Every Star Wars fan knows the possibility of successfully navigating an asteroid field is approximately 3,720 to 1. Or rather, that’s what C-3PO told us. The truth is we have no idea if Han Solo was really as good (or lucky) a pilot as we always thought. It might have been far easier to survive those asteroids than we’ve been led to believe. Because when you take all of Threepio’s big screen odds together the numbers say the most dramatic droid in the galaxy far, far away was making up his math.
C-3PO gave specific probabilities three times in the Skywalker Saga. In addition to his asteroid assessment in The Empire Strikes Back, he also told Princess Leia (allegedly via R2-D2’s computations) the chances of surviving a night outdoors on Hoth were 725 to 1. And in The Last Jedi, Threepio informed Poe Dameron the possibility of finding another way out of the old Rebel base on Crait was a whopping 15,428-to-1. Yet, despite those seemingly insurmountable odds, our heroes overcame them all three times.
And that’s essentially impossible. The odds of surviving any single one of those events was miniscule. But surviving all three is mathematically ludicrous.

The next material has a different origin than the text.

also become graphite with no barrier, which may be too easy, the precursor alone first goes on depositing at 300 °C in rev-vdW-DF2. Only bare C atoms and chains become graphite, so any other fragments can jam the face, and delay that by over 100 K. RuO2 or RuO3 leaves as fast as its vapour pressure in the model allows at 550 to 650 °C in rev-vdW-DF2; 600 to 650 °C in r²SCAN+rVV10; 525 to 650 °C in optB88-vdW; 400 to 600 °C in RPBE. That rate is an upper bound, and the pressure can be several powers of ten off, so any etching, onset or end of growth there is unsure. Up to 400 °C the film is etched as RuO4 in only some functionals (275 to 400 °C in RPBE), so that may be their error. Near or below the simulated amounts of O*, DFT's layers rebuild the face or react, so their saturation is unsure, and a real face may go on reacting.", "rev-vdW-DF2": 250.0, "r²SCAN+rVV10": 200.0, "optB88-vdW": 225.0, "RPBE": 75.0}, {"member": "O3 and then H2", "note": "With shared crowding, 150 K. The precursor's own deposition leaves 125 K of rev-vdW-DF2's window if its carbon can also become graphite with no barrier. At 300 °C rev-vdW-DF2 favours solid C after RuCp2, by 0.67 eV an atom; and RuO2 after O3, by 0.68 eV an atom. The model keeps such atoms on top, for another dose to remove, so a real film may be less pure, or that solid. In the model all sites are alike, and each fragment and top has the best place that was found, so on this face every site can act as the step's edge, and the terraces have no paths of their own. As the precursor lands, a ligand already lets go of much of its hold on the metal, so its binding includes that, and its first barriers aren't those of the whole molecule. Whether a search finds such a form is partly chance, and can make similar precursors' binding differ by over 2 eV. The precursor's carbon has no sink in the model's main runs, so any that stays shuts the face, and limits the growth by assumption. A lack of deposition by the precursor alone, or a window's upper end, is therefore no sign that it's stable. In the other limit, if its carbon can also become graphite with no barrier, which may be too easy, the precursor alone first goes on depositing at 300 °C in rev-vdW-DF2. Only bare C atoms and chains become graphite, so any other fragments can jam the face, and delay that by over 100 K. RuO2 or RuO3 leaves as fast as its vapour pressure in the model allows at 550 to 650 °C in rev-vdW-DF2; 600 to 650 °C in r²SCAN+rVV10; 525 to 650 °C in optB88-vdW; 400 to 600 °C in RPBE. That rate is an upper bound, and the pressure can be several powers of ten off, so any etching, onset or end of growth there is unsure. Up to 400 °C the film is etched as RuO4 in only some functionals (275 to 400 °C in RPBE), so that may be their error.", "rev-vdW-DF2": 250.0, "r²SCAN+rVV10": 225.0, "optB88-vdW": 250.0, "RPBE": 75.0}], "agreement": {"margin": 25.0, "all methods but RPBE": {"on_each_member's_sign": {"agree": 6, "disagree": 0, "too_close_to_tell": 4}, "on_each_pair's_order": {"agree": 26, "disagree": 0, "too_close_to_tell": 19}}, "all methods": {"on_each_member's_sign": {"agree": 5, "disagree": 0, "too_close_to_tell": 5}, "on_each_pair's_order": {"agree": 22, "disagree": 1, "too_close_to_tell": 22}}, "r²SCAN+rVV10 against rev-vdW-DF2": {"on_each_member's_sign": {"agree": 6, "disagree": 0, "too_close_to_tell": 4}, "on_each_pair's_order": {"agree": 30, "disagree": 0, "too_close_to_tell": 15}, "mean_difference": -25.0, "mean_absolute_difference_as_percent_of_the_mean_size": 18.2, "mean_absolute_difference_in_changes_between_members_as_percent_of_their_mean_size": 22.4}, "optB88-vdW against rev-vdW-DF2": {"on_each_member's_sign": {"agree": 6, "disagree": 0, "too_close_to_tell": 4}, "on_each_pair's_order": {"agree": 26, "disagree": 0, "too_close_to_tell": 19}, "mean_difference": 0.0, "mean_absolute_difference_as_percent_of_the_mean_size": 7.3, "mean_absolute_difference_in_changes_between_members_as_percent_of_their_mean_size": 13.3}, "RPBE against rev-vdW-DF2": {"on_each_member's_sign": {"agree": 5, "disagree": 0, "too_close_to_tell": 5}, "on_each_pair's_order": {"agree": 24, "disagree": 1, "too_close_to_tell": 20}, "mean_difference": -100.0, "mean_absolute_difference_as_percent_of_the_mean_size": 72.7, "mean_absolute_difference_in_changes_between_members_as_percent_of_their_mean_size": 74.7}}}]}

You don’t need to be a statistician if you want to know the odds of multiple events all happening. You simply multiply them. For example, what’s the probability you’ll get “heads” on two straight coin flips? Both individual flips have a 1 in 2 (0.5) chance of landing that way. So the odds for two “heads” in a row is 1/2 times 1/2. That equals 1/4 (0.25), or 25%. Three straight “heads?” Easy, that’s 1/8 (0.125), which is 12.5%.
However, that only works if you ask the question before either action takes place. If you flip “heads,” the odds of getting “heads” a second straight time is 50%. The previous flip has no bearing on the second. Once Luke and Han survived their night in a Tauntaun, that 725 to 1 probability became irrelevant for whether or not the Millennium Falcon would avoid those asteroids.

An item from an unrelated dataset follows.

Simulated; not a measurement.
{"material": "NbB₂ on SiGe(001)", "family": "metallic compounds on silicon and germanium", "design": {"semiconductor": "SiGe", "face": "(001)", "contact": "NbB2"}, "name": "NbB₂ on SiGe(001)", "semiconductor": "SiGe", "semiconductor_face": "(001)", "contact": "NbB2", "contact_structure": "AlB₂ type", "contact_space_group": "P6/mmm", "spin": "none, so any magnetic order is left out", "terminating_element": null, "segregated_element": null, "method": "Periodic cells of alternating semiconductor and contact, each with two interfaces and its own orientation of the contact, which takes the strain. The learned potential PET-MAD chose each cell's endings and arrangement. Our DFT code then relaxed all but the semiconductor's middle in r²SCAN (PAW, 480 eV). A barrier joins r²SCAN's Fermi level to the bulk's HSE06 band edges through the electrostatic potential in that middle, with spin–orbit coupling in the valence edge. It and the interface energy are means of the cell's two interfaces. The interface energy is against the bulk semiconductor and the strained contact, whose strain energy is the learned potential's, at the chemical potentials given, and against the pure element for any added atoms. A relaxation has settled once its forces are under 0.12 eV/Å and the next step promises under 0.03 eV, or once they are under 0.35 eV/Å and two steps have gained under 0.03 eV.", "check_against_measurements": {"summary": "This method failed its comparison with measurements on such contacts. Against published barriers of 12 compound contacts on Si and Ge, half of them sputtered nitrides and most with one reading, it was 0.30 eV off (root mean square). The difference between two contacts was 0.36 eV off, which is worse than the 0.26 eV of predicting none, and had the right sign in only 7 of 18 pairs that differ by 0.2 eV or more. Three of the nitrides, including the worst miss, had an amorphous layer at the interface, which the calculation lacks, but it fails without them too. SiGe and interface energies are unchecked. So these values are this method's, and aren't known to be a real contact's.", "properties": {}}, "notes": ["with one cell, the barrier is that of the arrangement found, and another search could give a different one", "every interface is clean and at 0 K; the search lets the outer 3 to 4 Å of each crystal mix, which for a reactive metal can take up most or all of the contact, as that may be only 11 Å thick", "the search is short and can miss the lowest arrangement, and the barriers have no image lowering or band bending", "the k-mesh is shifted to leave out the zone's centre, so states at a band's very edge aren't sampled; a negative barrier means that the Fermi level lies in the band, and its size is rough", "VASP supplied the band edges' small steps from the k-mesh to the true extrema, and the spin–orbit shift", "SiGe is an ordered crystal, which stands for the alloy with equal parts"], "electron_barrier_eV": 0.73, "hole_barrier_eV": 0.3, "hse06_band_gap_eV": 1.03, "interface_energy_J_per_m2": 1.52, "values_are": "means over the cells", "cells_without_a_result": 0, "barrier_standard_error_eV": 0.16, "barrier_standard_error_is": "from the difference between a cell's two interfaces", "chemical_potentials_against_the_elements_eV": {"Si": 0.01, "Ge": 0.01, "Nb": -1.14, "B": -0.56}, "cells": [{"contact_face": "(0001)", "contact_strains_percent": [3.2, -0.7], "area_angstrom2": 76.9, "formula": "B72Ge39Nb47Si37", "electron_barrier_eV": 0.73, "hole_barrier_eV": 0.3, "interface_energy_J_per_m2": 1.52, "rough_electron_barriers_at_the_semiconductors_upper_and_lower_faces_from_the_field_in_its_middle_eV": [0.89, 0.58], "depth_of_the_deepest_atom_whose_bonding_differs_from_the_bulks_angstrom": 4.5, "k_mesh": [6, 2, 1], "largest_force_eV_per_angstrom": 0.092, "relaxation_settled": true, "thickest_mixed_layer_angstrom": 1.3, "contact_atoms": 119, "contact_atoms_over_3.6_angstrom_from_the_semiconductors": 94, "structure_from_the_learned_potential": {"lattice_angstrom": [[3.921, 3.921, 0.0], [-11.762, 7.841, 0.0], [-5.892, 2.364, 36.152]], "species": ["B", "B", "B", "B", "B", "B", "B", "B", "B", "B", "B", "B", "B", "B", "B", "B", "B", "B", "Nb", "Nb", "Nb", "Nb", "Nb", "Nb", "Nb", "Nb", "Nb", "Si", "Si", "Ge", "Si", "Ge", "Si", "Ge", "Nb", "Ge", "Ge", "Ge", "Ge", "Ge", "Si", "Si", "Si", "Si", "Si", "Ge", "Ge", "Ge", "Ge", "Ge", "Si", "Si", "Si", "Si", "Si", "Ge", "Ge", "Ge", "Ge", "Ge", "Si", "Si", "Si", "Si", "Si", "Ge", "Ge", "Ge", "Ge", "Ge", "Si", "Si", "Si", "Si", "Si", "Ge", "Ge", "Ge", "Ge", "Ge", "Si", "Si", "Si", "Si", "Si", "Ge", "Ge", "Ge", "Ge", "Ge", "Si", "Si", "Si", "Si", "Si", "Nb", "Ge", "Ge", "Ge", "Si", "Si", "Ge", "Ge", "Ge", "Si", "Nb", "Nb", "Nb", "Nb", "Nb", "Nb", "Nb", "Nb", "Nb", "B", "B", "B", "B", "B", "B", "B", "B", "B", "B", "B", "B", "B", "B", "B", "B", "B", "B", "Nb", "Nb", "Nb", "Nb", "Nb", "Nb", "Nb", "Nb", "Nb", "B", "B", "B", "B", "B", "B", "B", "B", "B", "B", "B", "B", "B", "B", "B", "B", "B", "B", "Nb", "Nb", "Nb", "Nb", "Nb", "Nb", "Nb", "Nb", "Nb", "B", "B", "B", "B", "B", "B", "B", "B", "B", "B", "B", "B", "B", "B", "B", "B", "B", "B", "Nb", "Nb", "Nb", "Nb", "Nb", "Nb", "Nb", "Nb", "Nb"], "cartesian_positions_angstrom": [[-1.12, 4.301, -12.884], [-5.478, 8.662, -12.931], [-7.663, 10.837, -12.907], [-6.812, 7.332, -12.937], [-1.568, 6.044, -12.886], [-3.306, 6.481, -12.884], [-8.562, 7.774, -12.904], [-4.187, 3.427, -12.857], [-6.358, 5.592, -12.91], [-9.85, 6.477, -12.898], [-2.443, 2.982, -12.877], [-2.005, 1.248, -12.884], [0.602, 3.861, -12.886], [-4.63, 5.161, -12.864], [-9.0, 9.502, -12.885], [1.046, 2.093, -12.89], [-3.745, 8.211, -12.878], [-0.259, 0.801, -12.868], [-7.221, 9.07, -11.423], [-2.844, 4.762, -11.373], [0.166, 5.624, -11.312], [2.339, 3.389, -11.379], [-8.076, 6.045, -11.365], [-5.948, 3.859, -11.294], [-5.108, 6.93, -11.376], [-10.302, 8.17, -11.249], [-0.675, 2.539, -11.357], [-1.38,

But as Star Wars fans trying to determine if C-3PO was throwing out random numbers because he was an attention-craving robot, we can ask what were the odds of his friends surviving all three events. And that number is 41,609,316,000 to 1.
Yes, more than 41.6 billion to one. Check for yourself. Multiply 3,720 x 725 x 15,428. I’ll wait while.
…Told ya! C-3PO was full of rancor dung. That number is equivalent to winning an Oscar while a shark eats you! (We don’t have the numbers on winning an Oscar while a rancor does. Sorry.)
What’s that, you say? “Maybe Threepio wasn’t wrong? Maybe the Force made the seemingly impossible totally plausible?” In the words of man wise enough not to listen to C-3PO’s made-up odds, “That’s not how the Force works.”
The explanation is far simpler when you consider what we know is unquestionably true about Threepio: he was a drama-loving droid afraid of everything and anything. It’s why the only thing worse than his outrageous odds were his definitive statements. He constantly screamed things like, “We’re doomed!” or “We’ll be destroyed for sure!” and “It would take a miracle to save us now!”
Forget 41.6 billion to 1. You can do the math on the odds of literally being wrong about everything all the time. That works out to “total nonsense.” Which is exactly what all of C-3PO’s possibilities were.
I’ve spent a long time thinking C-3PO was full of crap, and the numbers back it up. And yet, somehow, despite all the drama and made up stats, Threepio is not Star Wars most mathematically challenged character. That title goes to Rey, who in The Rise of Skywalker said to C-3PO, “You know the odds better than any of us.”
We can say, with absolute, 100% certainty, nobody in the galaxy far, far away was ever more wrong about anything.